The US is not uncompetitive. People say that, but it’s just not true. We have the world’s largest economy, we’re one of the world’s top exporters, and manufacture more stuff than anyone else in the world. People watch our movies, use our software, speak our language, and come to our schools. America’s economy is one of the most productive economies in the world.
What people worry about is China. But the trade deficit with China is a consequence of their currency policy. It’s not a sign there’s anything fundamentally wrong with the American economy.
OP, what problem are you trying to solve exactly? As others have pointed out, the US IS economically competitive. We have one of the strongest economies in the world.
We haven’t lost our industrial base though. I think you are confusing manufacturing output with jobs. It’s a fairly common mistake. Before the current recession, US manufacturing output was actually at an all time high. Manufacturing JOBS were at a low, but that’s because of several factors, but the biggest one is actually automation. Take a look at a modern US manufacturing plant located in the US and you are going to see high levels of automation with few workers.
Things that have actually moved overseas are basically products and services that can be made with very cheap semi-skilled or unskilled labor. The US isn’t best suited for that sort of thing because our semi-skilled and unskilled labor costs a lot of money. Consider that minimum wage in the US would actually be in the mid or even high range for labor in many other countries. You could get a fairly decent engineer for the price of minimum wage in some countries.

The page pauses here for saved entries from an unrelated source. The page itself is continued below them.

Relaxed structures: Hf2ZrO6

In Hf2ZrO6, every Hf atom was replaced by Ti, Ge or Nb. Each began in the structure of Hf2ZrO6, and the atoms and the lattice relaxed within its symmetry.

Ti2ZrO6 (Immm), unstable to distortion according to a learned potential, relaxed in PBE (VASP):
{"group": "Immm", "cell": {"a": 3.531, "b": 4.936, "c": 10.359}, "sites": [["O", "4h", 0, 0.2414, 0.5], ["O", "8l", 0, 0.2563, 0.1726], ["Ti", "4i", 0, 0, 0.3293], ["Zr", "2a", 0, 0, 0]]}

Ge2ZrO6 (Immm), held on the lattice of Hf2ZrO6, relaxed in PBE (VASP):
{"group": "Immm", "cell": {"a": 3.598, "b": 5.088, "c": 10.792}, "sites": [["Ge", "4i", 0, 0, 0.3261], ["O", "4h", 0, 0.2425, 0.5], ["O", "8l", 0, 0.2535, 0.1725], ["Zr", "2a", 0, 0, 0]]}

I suppose it depends on what exactly you are getting at. Politicians don’t touch on America not being ‘Economically Competetive’(sic) because that is factually wrong…we ARE competitive economically. As for the problem I think you actually want to address, which is why are there so few manufacturing jobs for semi or unskilled labor in the US that pay a good wage, well, that’s something that politicians DO try and address, at least on the left. The trouble is, that the reality is that there isn’t an easy solution, and the politicians are basically just telling their base what they want to hear…that corporations are evil, and that if only we had stronger labor laws and higher minimum wages and better benefits we’d be able to fix this easily. Perhaps if we just put tariffs on our goods or made it so companies couldn’t outsource or offshore this would…well, it would force products to cost more, it would protect American labor artificially and would force companies to have to use it and pay a premium for it, and make cheap labor in other countries uncompetitive.
And yet, our GDP and standards of living are so much better than they were back in the golden age of the 50’s. The average American has so much more real purchasing power than the average American did in the 50’s that it’s ridiculous. Our access to goods and services are orders of magnitude better. Our poor today have access to real world purchasing power that the upper middle class didn’t have back then. Yet, you propose that we are failing and need to restore something that has been supposedly lost. Why is THAT? What do you base your assertion that we’ve lost something that needs to be restored on, exactly?
Manufacturing hasn’t shrunk. The United States has a larger manufacturing sector than ever. What has shrunk are manufacturing JOBS. That’s because instead of hiring a hundred guys with wrenches to turn bolts on an assembly line all day every day, nowadays it’s cheaper to build a machine that can turn 100 bolts, and hire one guy to make sure the machine doesn’t explode.
Would it be better to smash the machine and put the 100 guys back to work turning bolts?
I think that Americans have an image of the industrial world and their place that has been stuck in the glorious years, as we say in French, when they had an ultra dominance in the economy because of 2nd world war and its destruction. This is something that could not be permanent.
But I do read that american logistic infrastructure is degrading and becoming very inefficient on comparison. Perhaps this is the proper subject?